Mayor Levar M. Stoney’s administration has not announced how it plans to address the current problem. City Council has called for creation of a year-round shelter and homeless service center.

The administration is required to have a winter overflow shelter in place by Oct. 1, but with less than three months to go, the administration also has not announced a location.

City Council’s Education and Human Services Committee has called an emergency session for 2 p.m. Thursday, July 29, on the homeless and the city’s shelter needs. Councilwoman Stephanie A. Lynch, 5th District, the committee chair, said Wednesday she has asked the administration to provide an update on the status of the year-round operation and to provide a development timeline. If the center is still a distant prospect, she also wants the administration to provide an update on its plans for a cold weather shelter.

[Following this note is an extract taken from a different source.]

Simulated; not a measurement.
{"material": "amorphous SiO₂/largely crystalline HfO₂ with an oxide layer of 50% V and 50% Zr", "family": "dipole layers between amorphous silica and largely crystalline hafnia", "design": {"dopant": "V", "codopant": "Zr", "share": 50}, "added_cations_1e14_per_cm2": {"V": 3.63, "Zr": 3.63}, "method": "Learned potentials made this structure. NEP89 quenched the two films, and PET-MAD relaxed them, and then, with every mass set to 25 u, melted the middle of the stack at 5000 K, held it at 3200 K for 4.5 ps, cooled it to 1400 K in 9 ps and then to 100 K, and relaxed it. r²SCAN at 500 eV (PAW, Γ point, dipole correction) then relaxed it for up to 12 steps, towards 0.12 eV/Å. Atoms tagged 0 stayed where the potentials put them, and those tagged 2 moved as one body. The undoped stacks' and crystalline oxides' values were calculated beforehand in the DFT code, with the same PAW files. A threshold shift is the vacuum step of a blank, which is the same stack with a layer of HfO₂, less this stack's.", "check_against_measurements": "This method missed its check: for six elements, differences between mean shifts were 0.32 V off, where 0.25 was allowed and predicting no change gives 0.44. That supports a large change's direction, and not its size. The other quantities are unchecked. No measured shift was compared for V. No measured shift was compared for Zr.", "limits": "There is no silicon channel, gate metal or fixed charge, and the layer was put at the interface by hand. The potentials have no explicit long-range electrostatics. PET-MAD's energies favour large dipoles more than r²SCAN's do, so it probably exaggerates differences between layers. The slab's free faces can set its gap. The melt's height is fixed by an assumed volume for each oxide, which the added thickness mostly repeats.", "note": "This is one small glass. Its step scatters from glass to glass by 0.6 to 1.2 V, depending on the layer, so only the mean of many is a prediction. A state's shares are as the DFT code divides it among the atoms, and another division would give other shares.", "zero_of_the_shifts": "The blank only adds HfO₂ to HfO₂, which should shift nothing, yet its vacuum step lies 0.26 ± 0.05 V from that of the stack with no layer, for an unknown cause. So the zero of these shifts is unsure by about that much, and those from the blank were mostly more negative than the measured ones. This layer's mean shift is negative from the blank and positive from the stack with no layer, so the calculation doesn't show which way it moves a threshold.", "threshold_shift_of_all_cells_V": {"mean": -0.211, "standard_error": 0.069, "cells": 127, "mean_from_the_stack_with_no_layer": 0.052}, "r2SCAN": {"vacuum_step_hafnia_less_silica_eV": -0.422, "slab_gap_eV": 1.713, "highest_filled_state_shares": {"O": 0.96, "Si": 0.0, "Hf": 0.04, "V": 0.0, "Zr": 0.0}, "lowest_empty_state_shares": {"O": 0.28, "Si": 0.01, "Hf": 0.0, "V": 0.7, "Zr": 0.0}, "threshold_shift_V": -0.68, "largest_force_left_eV_per_angstrom": 0.341, "dopants": {"V": {"effective_coordination_number": 4.0, "oxygen_bond_angstrom": 1.722, "share_of_its_oxygens_on_Si": 0.38, "share_of_its_oxygens_on_Hf": 0.5}, "Zr": {"effective_coordination_number": 5.47, "oxygen_bond_angstrom": 2.087, "share_of_its_oxygens_on_Si": 0.05, "share_of_its_oxygens_on_Hf": 0.84}}, "Si_O_Si_bridges": 44, "oxygens_on_one_Si": 8, "O_O_bonds": 0}, "structure_from_the_learned_potentials": {"cell_angstrom": [10.5, 10.5, 30.0], "elements": "O Si O Si O O Si Si O Si O Si O O O O Si O O O O Si Si O O O Si O O O O O Si O O O O Si O O O O Si O O Si Si Si O O O Si O O Si O O O O O O Si Si O O O O O Si Si Si Si O O O O O Hf O Hf O Hf O O O O Hf O O O Hf O O O Hf Hf O O O O O Hf O O O Hf O O O O O Hf Hf Hf Hf Hf Hf O O Hf O O O O Hf Hf O Hf O O Hf O Hf O O O O Hf Hf Hf O O O O V O O O O Zr O O O V O O O O O O O O O Zr Zr V V Zr O O", "tags": "11000111100000111010100001100110101010001001010000001100100111111111110012121112111122121221121111122122122212211212212221221212222211112212121111111111111111111111111111", "positions_angstrom": [[0.153, 8.803, 13.289], [7.335, 3.578, 11.064], [5.775, 4.204, 5.689], [0.482, 7.724, 6.332], [7.397, 4.171, 7.699], [9.562, 0.438, 12.329], [5.541, 9.568, 10.984], [1.605, 8.725, 12.622], [8.062, 8.905, 13.457], [7.151, 4.893, 6.252], [1.87, 5.605, 8.568], [2.647, 4.184, 8.578], [4.549, 8.046, 6.59], [10.038, 4.964, 7.564], [6.844, 2.706, 9.788], [5.058, 5.402, 10.857], [5.006, 6.76, 10.022], [0.224, 9.252, 5.788], [8.017, 7.626, 9.724], [6.677, 8.81, 7.703], [5.741, 10.303, 12.406], [1.114, 0.074, 6.241], [10.056, 5.0, 5.933], [2.691, 8.866, 8.493], [0.391, 0.531, 7.609], [0.629, 2.558, 11.617], [1.974, 3.442, 11.595], [0.072, 7.45, 7.908], [1.223, 1.496, 5.459], [10.146, 5.962, 10.039], [9.428, 0.125, 14.931], [8.544, 4.627, 5.428], [2.902, 8.711, 10.05], [0.797, 4.043, 5.452], [3.028, 2.421, 12.369], [3.434, 2.932, 5.744], [6.748, 10.094, 10.021], [5.918, 7.465, 7.221], [4.088, 4.281, 7.843], [10.306, 6.548, 5.45], [2.399, 7.366, 12.977], [8.363, 1.619, 7.794], [0.286, 5.98, 8.588], [7.746, 5.056, 10.511], [2.669, 10.062, 6.294], [5.411, 5.181, 12.427], [9.507, 0.617, 8.416], [7.537, 9.067, 9.049], [5.611, 6.534, 8.514], [2.092, 7.518, 6.28], [8.942, 9.605, 8.521], [4.738, 3.371, 6.646], [8.575, 2.787, 11.708], [9.8, 1.227, 9.875], [7.131, 2.637, 8.183], [1.788, 3.089, 7.706], [6.344, 6.411, 12.961], [5.706, 2.26, 7.417], [6.842, 6.506, 6.284], [4.104, 5.263, 13.355], [5.742, 7.956, 10.879], [9.756, 1.733, 11.39], [2.55, 5.804, 13.498], [3.463, 7.202, 10.148], [2.618, 3.681, 10.131], [1.596, 8.864, 10.987], [2.384, 10.115, 13.097], [4.017, 9.825, 10.505], [9.433, 9.869, 13.549], [8.662, 6.379, 10.521], [1.808, 2.898, 6.068], [3.081, 8.616, 6.928], [2.065, 0.155, 20.87], [2.168, 8.937, 24.568], [8.974, 2.603, 20.226], [5.668, 8.935, 24.564], [9.271, 7.867, 20.779], [0.569, 6.676, 20.343], [5.813, 9.511, 17.264], [3.919, 2.538, 24.13], [5.831, 2.642, 20.659], [3.777, 1.313, 20.442], [0.221, 0.051, 18.97], [8.406, 6.349, 14.645], [3.921, 4.007, 22.739], [7.42, 4.006, 22.748], [8.873, 3.268, 18.248], [2.177, 6.494, 24.512], [2.0, 0.447, 17.195], [0.418, 4.01, 22.751], [7.418, 2.533, 24.134], [2.17, 5.365, 20.905], [5.558, 0.175, 20.915], [9.168, 6.493, 24.519], [3.98, 6.705, 20.387], [2.292, 3.982, 19.028], [7.4, 9.985, 19.428], [6.778, 4.123, 18.634], [5.779, 5.267, 20.852], [2.172, 3.686, 24.56], [7.422, 1.281, 22.548], [9.226, 9.162, 19.245], [3.927, 6.535, 22.554], [0.411, 1.284, 22.553], [2.091, 5.785, 15.02], [5.671, 5.124, 23.036], [0.416, 9.256, 22.754], [7.421, 6.534, 22.557], [5.766, 7.801, 20.731], [3.917, 9.255, 22.747], [9.166, 3.684, 24.568], [8.312, 6.85, 16.819], [1.079, 2.053, 16.705], [3.92, 7.786, 24.141], [5.568, 9.256, 19.318], [0.418, 7.789, 24.147], [9.168, 5.125, 23.044], [4.029, 5.139, 19.071], [5.67, 1.241, 24.5], [7.419, 7.786, 24.144], [3.917, 1.28, 22.548], [0.364, 7.994, 18.682], [7.421, 9.253, 22.75], [5.67, 6.491, 24.514], [8.171, 0.472, 16.518], [0.417, 2.537, 24.138], [7.805, 7.385, 18.71], [5.669, 10.369, 23.031], [0.42, 6.536, 22.562], [9.166, 8.937, 24.572], [2.167, 10.373, 23.037], [5.666, 3.683, 24.561], [7.631, 6.576, 20.509], [4.53, 7.626, 18.578], [4.096, 2.742, 18.961], [0.424, 2.788, 18.645], [2.167, 1.245, 24.505], [9.167, 10.373, 23.038], [7.453, 1.259, 20.388], [2.172, 5.126, 23.038], [9.194, 0.146, 20.948], [9.165, 1.242, 24.511], [9.215, 5.363, 20.811], [2.334, 7.875, 20.236], [2.693, 1.255, 13.616], [1.522, 1.85, 14.597], [8.876, 5.046, 17.361], [6.724, 0.494, 15.03], [1.062, 5.584, 18.61], [1.29, 6.539, 16.766], [10.182, 7.228, 16.131], [9.506, 2.108, 16.618], [6.266, 3.795, 12.303], [7.873, 7.139, 13.357], [2.179, 3.629, 17.023], [4.174, 1.14, 14.49], [1.764, 4.8, 12.453], [6.364, 6.866, 16.23], [3.825, 10.284, 19.088], [2.12, 2.632, 20.554], [7.6, 1.643, 18.183], [2.566, 8.102, 16.952], [4.848, 8.982, 14.65], [1.98, 9.43, 18.581], [4.836, 7.994, 16.617], [5.438, 10.429, 14.142], [5.432, 3.936, 19.566], [0.357, 1.505, 20.418], [8.954, 6.732, 12.078], [8.712, 9.256, 17.201]]}, "structure_after_r2SCAN": {"cell_angstrom": [10.5, 10.5, 30.0], "elements": "O Si O Si O O Si Si O Si O Si O O O O Si O O O O Si Si O O O Si O O O O O Si O O O O Si O O O O Si O O Si Si Si O O O Si O O Si O O O O O O Si Si O O O O O Si Si Si Si O O O O O Hf O Hf O Hf O O O O Hf O O O Hf O O O Hf Hf O O O O O Hf O O O Hf O O O O O Hf Hf Hf Hf Hf Hf O O Hf O O O O Hf Hf O Hf O O Hf O Hf O O O O Hf Hf Hf O O O O V O O O O Zr O O O V O O O O O O O O O Zr Zr V V Zr O O", "tags": "11000111100000111010100001100110101010001001010000001100100111111111110012121112111122121221121111122122122212211212212221221212222211112212121111111111111111111111111111", "positions_angstrom": [[0.34, 8.755, 13.325], [7.434, 3.52, 11.077], [5.775, 4.204, 5.689], [0.482, 7.724, 6.332], [7.397, 4.171, 7.699], [9.633, 0.317, 12.294], [5.625, 9.543, 11.046], [1.794, 8.626, 12.679], [8.267, 8.792, 13.662], [7.151, 4.893, 6.252], [1.87, 5.605, 8.568], [2.647, 4.184, 8.578], [4.549, 8.046, 6.59], [10.038, 4.964, 7.564], [6.894, 2.696, 9.787], [5.21, 5.419, 10.921], [5.094, 6.752, 10.061], [0.224, 9.252, 5.788], [8.006, 7.583, 9.656], [6.677, 8.81, 7.703], [5.934, 10.25, 12.451], [1.114, 0.074, 6.241], [10.056, 5.0, 5.933], [2.691, 8.866, 8.493], [0.391, 0.531, 7.609], [0.714, 2.469, 11.639], [2.082, 3.319, 11.621], [0.072, 7.45, 7.908], [1.223, 1.496, 5.459], [10.166, 5.97, 10.04], [9.651, 0.117, 14.91], [8.544, 4.627, 5.428], [2.983, 8.689, 10.048], [0.797, 4.043, 5.452], [3.121, 2.254, 12.354], [3.434, 2.932, 5.744], [6.774, 10.087, 10.024], [5.918, 7.465, 7.221], [4.088, 4.281, 7.843], [10.306, 6.548, 5.45], [2.518, 7.226, 13.029], [8.363, 1.619, 7.794], [0.286, 5.98, 8.588], [7.842, 5.015, 10.562], [2.669, 10.062, 6.294], [5.595, 5.13, 12.477], [9.507, 0.617, 8.416], [7.537, 9.067, 9.049], [5.611, 6.534, 8.514], [2.092, 7.518, 6.28], [8.942, 9.605, 8.521], [4.738, 3.371, 6.646], [8.661, 2.706, 11.71], [9.846, 1.203, 9.867], [7.131, 2.637, 8.183], [1.788, 3.089, 7.706], [6.606, 6.246, 13.122], [5.706, 2.26, 7.417], [6.842, 6.506, 6.284], [4.289, 5.196, 13.388], [5.822, 7.926, 10.957], [9.841, 1.649, 11.405], [2.728, 5.67, 13.547], [3.549, 7.18, 10.127], [2.646, 3.65, 10.128], [1.724, 8.802, 11.049], [2.675, 9.939, 13.184], [4.113, 9.783, 10.516], [9.611, 9.802, 13.576], [8.678, 6.388, 10.506], [1.808, 2.898, 6.068], [3.081, 8.616, 6.928], [3.137, -0.061, 20.886], [3.221, 8.698, 24.598], [9.966, 2.355, 20.32], [6.721, 8.695, 24.594], [10.294, 7.645, 20.73], [1.613, 6.423, 20.372], [6.958, 9.356, 17.272], [4.972, 2.298, 24.16], [6.848, 2.449, 20.74], [4.84, 1.128, 20.474], [1.359, -0.03, 18.943], [9.052, 6.147, 14.524], [4.974, 3.768, 22.769], [8.474, 3.766, 22.778], [9.794, 3.014, 18.337], [3.23, 6.254, 24.543], [3.03, -0.036, 17.062], [1.471, 3.77, 22.782], [8.471, 2.293, 24.165], [3.201, 5.151, 20.93], [6.585, -0.056, 20.947], [10.221, 6.254, 24.55], [4.998, 6.467, 20.416], [3.336, 3.708, 18.931], [8.464, 9.699, 19.552], [7.841, 4.063, 18.74], [6.747, 5.044, 20.911], [3.225, 3.446, 24.59], [8.476, 1.041, 22.579], [10.34, 9.046, 19.227], [4.98, 6.296, 22.584], [1.464, 1.044, 22.584], [2.362, 5.592, 15.093], [6.724, 4.885, 23.066], [1.469, 9.016, 22.784], [8.474, 6.294, 22.588], [6.825, 7.557, 20.714], [4.97, 9.016, 22.778], [10.22, 3.445, 24.598], [9.052, 6.346, 16.766], [1.894, 1.539, 16.958], [4.973, 7.547, 24.171], [6.625, 9.052, 19.36], [1.471, 7.549, 24.178], [10.222, 4.886, 23.074], [5.061, 4.931, 19.072], [6.723, 1.002, 24.53], [8.472, 7.546, 24.174], [4.97, 1.041, 22.578], [1.425, 7.815, 18.694], [8.474, 9.013, 22.78], [6.723, 6.252, 24.544], [8.707, 0.281, 16.702], [1.47, 2.298, 24.168], [8.806, 7.08, 18.606], [6.722, 10.13, 23.061], [1.474, 6.296, 22.592], [10.22, 8.697, 24.602], [3.22, 10.133, 23.067], [6.719, 3.444, 24.591], [8.706, 6.4, 20.503], [5.475, 7.519, 18.608], [5.189, 2.546, 18.982], [1.36, 2.637, 18.742], [3.22, 1.006, 24.535], [10.22, 10.133, 23.068], [8.464, 1.014, 20.47], [3.225, 4.886, 23.068], [10.299, -0.086, 20.955], [10.218, 1.003, 24.541], [10.269, 5.14, 20.802], [3.356, 7.647, 20.293], [2.985, 1.098, 13.665], [1.893, 1.589, 14.777], [9.874, 4.654, 17.213], [7.073, 0.562, 15.091], [2.101, 5.361, 18.578], [1.961, 6.506, 16.873], [10.748, 7.168, 16.297], [10.306, 1.742, 16.852], [6.365, 3.707, 12.302], [8.133, 7.021, 13.513], [3.186, 2.995, 17.075], [4.506, 1.124, 14.462], [1.933, 4.657, 12.522], [7.087, 6.666, 16.113], [4.908, 10.145, 19.067], [3.179, 2.422, 20.511], [8.337, 1.499, 18.389], [3.521, 7.782, 16.966], [5.343, 8.994, 14.849], [3.084, 9.229, 18.655], [5.708, 7.902, 16.645], [5.83, 10.444, 14.23], [6.472, 3.744, 19.633], [1.388, 1.344, 20.488], [8.968, 6.88, 12.016], [9.817, 9.427, 17.348]]}, "run_times": ["melt and quench of 2 cells with the learned potential PET-MAD, 64 runs (170 atoms): 2,926 to 6,431 s each on 4 vCPUs (AMD EPYC, Intel Xeon).", "r²SCAN relaxation, 128 runs (170 atoms): 110 to 1,240 s each on 16 vCPUs (AMD EPYC, Intel Xeon).", "HSE06 single point, 3 runs (170 atoms): 637 to 2,384 s each on 16 vCPUs (AMD EPYC, Intel Xeon)."]}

Ms. Lynch said the situation is urgent and needs to be addressed.

In June, the city administration indicated it was working to buy a local hotel for the year-round operation, but the Free Press has been told that proposal hasn’t advanced.

Additional city investment in homeless services also has turned iffy. In May, the council backed a plan to invest an additional $1 million to support such services using money from the federal American Rescue Plan, but that plan was dropped in June.

The Richmond area is supposed to receive a one-time infusion of $11 million in federal funds to support homeless services that would be over and above previous federal support, but that money has not arrived.

The situation is frustrating homeless advocates like Rhonda Sneed, whose nonprofit Blessing Warriors is a mainstay in providing food, clothing, other necessities and sometimes hotel rooms for those without shelter. “Where are people to go?” she has pointed out on social media.

The city has been in conversations with officials from Henrico and Chesterfield counties about creating a regional year-round shelter, but to date, the conversations have not produced any results.